2. Validity of action under Section 147 read with Section 148.
3. Addition of Rs. 3,61,800 on account of gross profit rate.
4. Disallowance of various expenses.
5. Addition of Rs. 1,63,500 on account of unexplained cash credits and interest thereon.

Issue-wise Detailed Analysis:

1. Legality of the order under Sections 143(3)/147:
The assessee argued that the order under Sections 143(3)/147 was invalid as the return filed in response to the notice under Section 148 was beyond the permissible time limit, making it a non-est return. The Tribunal found that the return filed on 20th April 2000 was indeed beyond the statutory time limit. However, the Tribunal held that the assessment should be deemed to be framed under Section 144 due to the non-compliance with the statutory notice under Section 148. The Tribunal referred to Section 292B to address the technical flaw of non-mentioning Section 144 and concluded that the assessment was valid.

2. Validity of action under Section 147 read with Section 148:
The assessee contended that the action under Section 147 was based on a change of opinion without any fresh material and was merely to cover the lapse of not issuing a notice under Section 143(2) within the statutory period. The Tribunal found that the AO initiated proceedings under Section 147 based on new facts discovered during a survey conducted under Section 133A, where the assessee had surrendered Rs. 1,00,000. The Tribunal held that the AO's action was justified and there was no change of opinion. It also clarified that the AO could issue a notice under Section 148 even when the time limit for issuing a notice under Section 143(2) was available, provided there was an escapement of income.

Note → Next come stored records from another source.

Simulation summary

According to r2SCAN+rVV10, orthorhombic C$_{10}$H$_{12}$AgF$_{4}$N$_{2}$NbO$_{3}$ in #67 has an O 2p PDOS per atom integrated over occupied states of 4.9, a centroid of the occupied O 2p PDOS (E$_{VBM}$ = 0) of -4.05 eV, a N 2p PDOS per atom integrated over occupied states of 3.6, a centroid of the occupied N 2p PDOS (E$_{VBM}$ = 0) of -5.32 eV, a H 1s PDOS per atom integrated over occupied states of 0.6 and a centroid of the occupied H 1s PDOS (E$_{VBM}$ = 0) of -6.75 eV.
At the r2SCAN level, monoclinic La$_{3}$Au$_{4}$Zn$_{2}$ intermetallic in #12 shows a Zn 3d PDOS per atom integrated over occupied states of 10 and an occupied Zn 3d band center relative to the Fermi level of -7.49 eV.
According to r2SCAN, monoclinic palladium gold antimonide (Pd$_{8}$AuSb$_{2}$) in #12 has a Pd 4d PDOS per atom integrated over occupied states of 9.4, an occupied Pd 4d band center relative to the Fermi level of -2.73 eV, an Au 5d PDOS per atom integrated over occupied states of 9.7, an occupied Au 5d band center relative to the Fermi level of -3.98 eV, a Sb 5s PDOS per atom integrated over occupied states of 1.6 and an occupied Sb 5s band center relative to the Fermi level of -10.21 eV.
At the r2SCAN+rVV10 level, orthorhombic Tl$_{2}$PbAt$_{4}$ in #65 shows a Pb 6p PDOS per atom integrated over occupied states of 1.6, a centroid of the occupied Pb 6p PDOS (E$_{VBM}$ = 0) of -2.99 eV, an At 6p PDOS per atom integrated over occupied states of 5.2 and a centroid of the occupied At 6p PDOS (E$_{VBM}$ = 0) of -1.99 eV.
According to r2SCAN, monoclinic palladium gallium phosphide (Pd$_{8}$Ga$_{2}$P) in #12 has a P 3p PDOS per atom integrated over occupied states of 3.4 and an occupied P 3p band center relative to the Fermi level of -5.39 eV.
According to r2SCAN, orthorhombic SrPdAg intermetallic in #63 has a Pd 4d PDOS per atom integrated over occupied states of 9.7, an occupied Pd 4d band center relative to the Fermi level of -2.52 eV, an Ag 4d PDOS per atom integrated over occupied states of 9.9 and an occupied Ag 4d band center relative to the Fermi level of -4.87 eV.
According to r2SCAN+rVV10, monoclinic Rb$_{6}$OI$_{2}$Cl$_{2}$ in #12 has a Cl 3p PDOS per atom integrated over occupied states of 5.8 and a centroid of the occupied Cl 3p PDOS (E$_{VBM}$ = 0) of -3.52 eV.
According to r2SCAN, orthorhombic zirconium tantalum nitride (ZrTa$_{2}$N$_{4}$) in #63 has a Zr 4d PDOS per atom integrated over occupied states of 2.1, an occupied Zr 4d band center relative to the Fermi level of -5.31 eV, a Ta 5d PDOS per atom integrated over occupied states of 2.9, an occupied Ta 5d band center relative to the Fermi level of -5.39 eV, a N 2p PDOS per atom integrated over occupied states of 4.2 and an occupied N 2p band center relative to the Fermi level of -5.45 eV.
According to r2SCAN, PbSb2O6-type SrSb2O6 in P-31m has a Sb 5s PDOS per atom integrated over occupied states of 0.7, a centroid of the occupied Sb 5s PDOS (E$_{VBM}$ = 0) of -7.26 eV, a Sb 5p PDOS per atom integrated over occupied states of 1.1, a centroid of the occupied Sb 5p PDOS (E$_{VBM}$ = 0) of -3.85 eV, an O 2p PDOS per atom integrated over occupied states of 5.1 and a centroid of the occupied O 2p PDOS (E$_{VBM}$ = 0) of -1.72 eV.
At the r2SCAN level, SrAl2SiO6 in C2/c shows an Al 3p PDOS per atom integrated over occupied states of 0.7, a centroid of the occupied Al 3p PDOS (E$_{VBM}$ = 0) of -3.29 eV, a Si 3p PDOS per atom integrated over occupied states of 0.9, a centroid of the occupied Si 3p PDOS (E$_{VBM}$ = 0) of -4.64 eV, an O 2p PDOS per atom integrated over occupied states of 5.2 and a centroid of the occupied O 2p PDOS (E$_{VBM}$ = 0) of -2.51 eV.
According to r2SCAN, tetragonal Mn$_{3}$Ni$_{12}$In intermetallic in #123 has a Mn 3d PDOS per atom integrated over occupied states of 5.7, an occupied Mn 3d band center relative to the Fermi level of -2.54 eV, a Ni 3d PDOS per atom integrated over occupied states of 8.8, an occupied Ni 3d band center relative to the Fermi level of -2.02 eV, an In 5s PDOS per atom integrated over occupied states of 1.3 and an occupied In 5s band center relative to the Fermi level of -6.81 eV.
At the r2SCAN level, orthorhombic vanadium iron silicide (VFe$_{6}$Si$_{5}$) in #71 shows a V 3d PDOS per atom integrated over occupied states of 4.0, an occupied V 3d band center relative to the Fermi level of -3.34 eV, a Fe 3d PDOS per atom integrated over occupied states of 7.2, an occupied Fe 3d band center relative to the Fermi level of -2.49 eV, a Si 3p PDOS per atom integrated over occupied states of 2.9 and an occupied Si 3p band center relative to the Fermi level of -5.68 eV.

Simulation summary

RPBE//rev-vdW-DF2 run on platinum dialuminide (PtAl2) in No. 225, (111)-oriented surface, outer planes as cut: Pt/Al/Al/Pt at depths of 0.0/0.9/2.6/3.4 Å (remark: not checked against measurements) finished: E_surf (at mid-range chemical potentials) = 1.9 J m-2
CCSD(T)//ωB97X-D3(BJ) run on e + AsOF3 → F + AsOF2+ + 2e (dissociative ionization, gas phase) (remark: not checked against measurements) finished: 0 K thermochemical threshold energy = 15.31 eV
rev-vdW-DF2 run on elementary step SiSiSi* + * → Si2* + Si* on Ru(10-15) (remark: this method missed its lab check; an adsorbate's atoms are at most weakly bonded to each other; the barrier may be too low, as DFT didn't follow the whole path) finished: barrier height from the adsorbed reactant to the transition state = 0.99 eV
r2SCAN ΔSCF on HSE06 geometries run on GaN/SiO2 heterostructure formed on the polar surfaces of GaN, O atom (bonded to 3 Si at 1.75 to 1.82 Å; 4.6 Å from the defect's centre; 4.4 Å into the amorphous SiO2 from the interface at the Ga face (0001) of GaN) at an O vacancy (charge +2; 3.6 Å into the amorphous SiO2 from the interface at the Ga face (0001) of GaN) in a stack (remark: atoms' shifts narrowly missed their lab check; one small model of the interface; atoms move off their sites) finished: O 1s core-level shift with respect to the mean binding energy in the interior of a-SiO2 without the defect = 2.80 eV
HSE06 ΔSCF run on non-crystalline ZrO2 layer over a non-crystalline Al2O3 underlayer, mean line of the regular O atoms inside the amorphous Al2O3 in a stack (remark: one small model of the interface; includes this model's interface dipole) finished: EB − ⟨EB⟩ for O 1s (average taken inside the amorphous ZrO2) = 0.86 eV
detailed balance with unit sticking on optB88-vdW//rev-vdW-DF2 run on SiCl4* on Si-terminated Mo5Si3(110) (remark: the same calculation in rev-vdW-DF2 missed its lab check on binding energies) finished: log10 of the thermal desorption rate constant k_des in s⁻¹ at 200 °C = 10.8, log10 of the thermal desorption rate constant k_des in s⁻¹ at 300 °C = 11.6, log10 of the thermal desorption rate constant k_des in s⁻¹ at 400 °C = 12.1
RPBE at r2SCAN's lattice run on 4H-silicon carbide, antisite C on the Si sublattice next to F incorporated on the C sublattice, polytype 4H, total charge Q = -1, local symmetry Cs finished: average C–C bond length over 3 bonds to the defect C = 1.598 Å, fluorine–silicon bond distance in the defect center = 1.638 Å
rev-vdW-DF2//r2SCAN+rVV10 run on bare W(110), reaction [C5H4N]* + Ru(EtCp)2 → EtCp* + [C5H4N]Ru(EtCp)* (Ru(EtCp)2 = bis(ethylcyclopentadienyl)ruthenium) at a full inhibitor layer of pyridine (bound by pyridine → C5H4N* + ½ H2; 4.7 per nm²), 1.48 nm² cell (remark: not checked against measurements; from a constrained structure, not a true saddle) finished: ETS relative to the separated reactants = 5.40 eV, transition-state energy relative to the adsorbed state = 6.05 eV
HSE06 on r2SCAN geometries run on amorphous form of Ga2O3, O atom (bonded to 3 Ga; 2.80 Å from the defect) at an O vacancy holding one H (charge +1; as H on metal; the missing O was bonded to 3 Ga; nearest metals Ga at 1.9 Å, Ga at 2.2 Å, Ga at 2.3 Å, Ga at 3.3 Å and Ga at 3.7 Å) (remark: such values missed their lab check; a learned potential made the glass) finished: ¹⁷O quadrupole coupling C_Q (eQV_zz/h) = 7.14 MHz
DFT (r2SCAN) run on zinc-blende GeSi, Ca incorporated on the Ge sublattice, chemically ordered cell, net defect charge -2, Ca relaxes away from the substitutional site (remark: rough, as an atom is too loosely held to be harmonic) finished: smallest eigenvalue of the on-site force-constant matrix of Ca = 4.1 eV/Å², on-site force constant of Ca along the intermediate principal axis = 4.1 eV/Å², largest eigenvalue of the on-site force-constant matrix of Ca = 9.9 eV/Å²
optB88-vdW//rev-vdW-DF2 run on H elimination from cyclo[C(CH3)(SiH2)CHCHCHCH]* to give cyclo[C(CH3)(SiH)CHCHCHCH]* + H* on the Si-terminated (011) face of PtSi (b < a < c) (remark: not checked against measurements) finished: ΔE of reaction with adsorbates at infinite separation = -0.10 eV
binary-encounter-Bethe (BEB) theory on Hartree-Fock orbitals with an ωB97M-V threshold run on gaseous Ru(acac)2(CO)2, name: bis(acetylacetonato)dicarbonylruthenium (remark: not checked against measurements; Hartree-Fock's electronic state may differ from DFT's) finished: electron-impact ionization rate constant (Maxwellian EEDF, Te = 2 eV) = 8.5e-16 m³/s, electron-impact ionization rate constant (Maxwellian EEDF, Te = 3 eV) = 6.1e-15 m³/s, electron-impact ionization rate constant (Maxwellian EEDF, Te = 5 eV) = 4e-14 m³/s, electron-impact ionization rate constant (Maxwellian EEDF, Te = 10 eV) = 2.2e-13 m³/s
rev-vdW-DF2 on r2SCAN+rVV10 geometries run on Mo single atom on free-standing 1L 1H-MoS2 with three S column vacancies about one ring (remark: not checked against measurements; leaving the opening costs more) finished: energy barrier for passing through the monolayer from the landing site = 1.78 eV
r2SCAN+rVV10 run on m-HfO2 (110) slab in vacuum (P21/c, 8 cation layers), 3 O per face in a 38 Å² surface unit cell, each replaced with 2 F (remark: not checked against measurements) finished: mean cation q_Bader (cation layer 1 from the surface, two-face average) = 2.71 e, mean cation q_Bader (cation layer 2 from the surface, two-face average) = 2.71 e, mean cation q_Bader (cation layer 3 from the surface, two-face average) = 2.65 e, mean cation q_Bader (cation layer 4 from the surface, two-face average) = 2.65 e
DFT (LDA) run on antipolar orthorhombic (Pbca) ZrO2 doped with 6.25 cat.% Zn, charge-compensated by oxygen vacancies on 3.12% of the O sites, fully relaxed, single Zr30Zn2O62 SQS (remark: not checked against measurements) finished: energy relative to the polar orthorhombic Pca2_1 phase = -8.6 meV per formula unit
rev-vdW-DF2 run on SiCl4 adsorbed on the bare (111) facet of Al, coverage 0.91 per nm², reacted: split into SiCl3 (on Al) and Cl (on Al), 1 Si-Cl bond opened (remark: the same calculation in r2SCAN+rVV10 missed its lab check; other products may be lower) finished: ΔE_ads, reactive, from the gas phase (exothermic < 0) = -1.24 eV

Hg<sub>5</sub>Se<sub>4</sub>Te in R3m, No. 160, -3% equibiaxial strain in (0001) by SOGGA11 -> ΔE vs. the undeformed cell 13.98 meV per atom, average in-plane stress (tensile positive) -2.169 GPa
MoTlCl<sub>6</sub> in Fm-3m, No. 225 by r²SCAN -> magnetization M 0.1 Bohr magnetons per atom
C7H6FN3O4S2 in P1, +2.4% biaxial strain in the (001) plane by PET-OMAD-S+D3(BJ) (machine-learned potential) -> ΔE vs. the undeformed cell 0.970 meV per atom, average in-plane stress (tensile positive) 0.491 GPa
C6H2F4O2 in P21/c, +3% biaxial strain in the (010) plane by rVV10 (remark: doubtful) -> hole conductivity effective mass (directional harmonic mean) 7.499 m_e
LaFe<sub>2</sub>Ga in P6<sub>3</sub>/mmc, No. 194 by LAK -> electronic DOS in a window of about ±0.2 eV centered on the Fermi energy 0.527 states/eV per atom, spin polarization P close to the Fermi level -1.19 %, largest atomic spin magnetic moment 2.743 Bohr magnetons
SrAsH in R3m, No. 160 by WC -> strong-absorption onset (α = 10 μm⁻¹) 1.769 eV, R at 589 nm 32.63 %, RI at 589 nm 3.436, extinction coefficient at 589 nm 0.851, RI at 193 nm 1.629, extinction coefficient at 193 nm 1.889
BaSrAs<sub>2</sub>O<sub>6</sub> in Cm, No. 8 by HSE -> calculated band gap 2.3 eV
C7H8Cl2O4 in C2 by rVV10 -> calculated smallest valence-to-conduction band gap at the same k-point 3.501 eV
C<sub>4</sub>Br<sub>4</sub>S<sub>3</sub> in P-1, No. 2, at 1 GPa by HSE06+D3 -> atomic volume 22 Å^3/atom
In<sub>4</sub>GaP<sub>3</sub>As<sub>2</sub> in Imm2, No. 44 by DFT-LDA (remark: doubtful: the gap is so narrow that the bands may be crossed or inverted) -> calculated smallest valence-to-conduction band gap at the same k-point 0.135 eV
Co<sub>2</sub>TaSi<sub>2</sub> in I4/mmm, No. 139, -2.4% equibiaxial strain in (100) by GGA-PBEsol -> electronic DOS in a window of about ±0.2 eV centered on the Fermi energy 0.511 states/eV per atom, ΔE vs. the undeformed cell 18.85 meV per atom, average in-plane stress (tensile positive) -10.31 GPa
InAl3SbAs3 in P3m1 by TM -> m<sub>e</sub>* 0.12 m_e
BaAsO<sub>3</sub> in Fm-3m, No. 225 by MACE-MPA-0 (machine-learned potential) -> polycrystalline shear modulus in the Voigt-Reuss-Hill approximation 63.10 GPa, E<sub>VRH</sub> 164.8 GPa, ν<sub>VRH</sub> 0.306, polycrystalline longitudinal elastic wave velocity v<sub>l</sub> 5.991 km/s, speed of sound (shear waves, polycrystal) 3.167 km/s, Θ<sub>D</sub> (elastic) 440.1 K
MgAu<sub>2</sub>SiSe<sub>4</sub> in I-42m, No. 121 by GGA-PBEsol -> minimum optical phonon frequency ω<sub>min</sub> at the Γ point (imaginary modes negative) -29.19 cm⁻¹
Ba<sub>4</sub>BiO<sub>6</sub> in R-3c, No. 167 by BLYP -> electronic DOS in a window of about ±0.4 eV centered on the Fermi energy 0.236 states/eV per atom
TaNbAsP in Cm, No. 8 by r²SCAN -> E<sub>form</sub> -0.9 eV atom⁻¹
CoAlSn in I4mm, No. 107 by PBEsol+DMFT -> largest screened d-shell local moment in the paramagnetic phase 0.130 Bohr magnetons, largest equal-time local magnetic moment of any d shell 1.351 Bohr magnetons, m*/m<sub>band</sub> 1.274
LuZrFeGe<sub>2</sub> in C2/m, No. 12 by HSE -> electronic DOS in a window of about ±0.2 eV centered on the Fermi energy 0.422 states/eV per atom
MgHg3Se3Te in P3m1, -3% biaxial strain in the (11-20) plane by GGA-PBEsol -> atomic volume 29 Å^3/atom
Zn2Cd2S3Se in Pmm2 by MACE-MPA-0 (machine-learned potential) (remark: without LO-TO splitting) -> top zone-centre optical mode 281 cm⁻¹
Ca2GeSe4 in Cmmm by r²SCAN -> R at 589 nm 20.02 %, RI at 589 nm 2.510, extinction coefficient at 589 nm 0.482, RI at 193 nm 2.086, extinction coefficient at 193 nm 2.017
MgSc<sub>2</sub>Te<sub>4</sub> in Ama2, No. 40 by MACE-MPA-0 (machine-learned potential) -> polycrystalline shear modulus in the Voigt-Reuss-Hill approximation 5.97 GPa, E<sub>VRH</sub> 13.87 GPa, ν<sub>VRH</sub> 0.162, polycrystalline longitudinal elastic wave velocity v<sub>l</sub> 1.967 km/s, speed of sound (shear waves, polycrystal) 1.249 km/s, Θ<sub>D</sub> (elastic) 120.8 K
MnBO<sub>3</sub> in R-3c, No. 167 by GGA-PBEsol (remark: doubtful: the cell is unstable against strain in DFT) -> second-order elastic constant C<sub>11</sub> 84.14 GPa, second-order elastic constant C<sub>12</sub> 446.3 GPa, second-order elastic constant C<sub>13</sub> 117.1 GPa, second-order elastic constant C<sub>33</sub> 233.8 GPa, second-order elastic constant C<sub>44</sub> -82.45 GPa
SrAuSe<sub>2</sub> in C2/m, No. 12 by GGA-PBEsol -> E<sub>form</sub> -1.0 eV atom⁻¹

3. Addition of Rs. 3,61,800 on account of gross profit rate:
The AO applied a gross profit rate of 2.30% on estimated sales, leading to an addition of Rs. 3,61,800. The assessee argued that the provisions of Section 145 were not invoked and that the lower gross profit rate was due to increased turnover and falling steel prices. The Tribunal found that the assessee did not maintain day-to-day stock records and quantitative details, thereby justifying the application of Section 145. However, considering the reasons for the fall in the gross profit rate, the Tribunal deleted the addition of Rs. 3,61,800.

4. Disallowance of various expenses:
The AO disallowed certain expenses related to telephone, scooter, car depreciation, shop, and advertisement. The Tribunal upheld the CIT(A)'s order, which had already considered the reasonableness of these disallowances, and declined to interfere further.

5. Addition of Rs. 1,63,500 on account of unexplained cash credits and interest thereon:
The AO added Rs. 1,63,500 as unexplained cash credits received as gifts by the partners and disallowed the interest on these credits. The assessee argued that the gifts were genuine, received through bank drafts from an NRI donor, and supported by bank certificates and the donor's income tax return. The Tribunal found that the assessee had discharged the initial onus of proving the genuineness of the gifts. It held that the addition should have been considered in the hands of the individual partners who received the gifts, not the firm. Consequently, the Tribunal deleted the addition of Rs. 1,63,500.

Conclusion:
The appeal of the assessee was allowed in part, deleting the additions of Rs. 3,61,800 and Rs. 1,63,500, while the appeal of the Revenue was dismissed.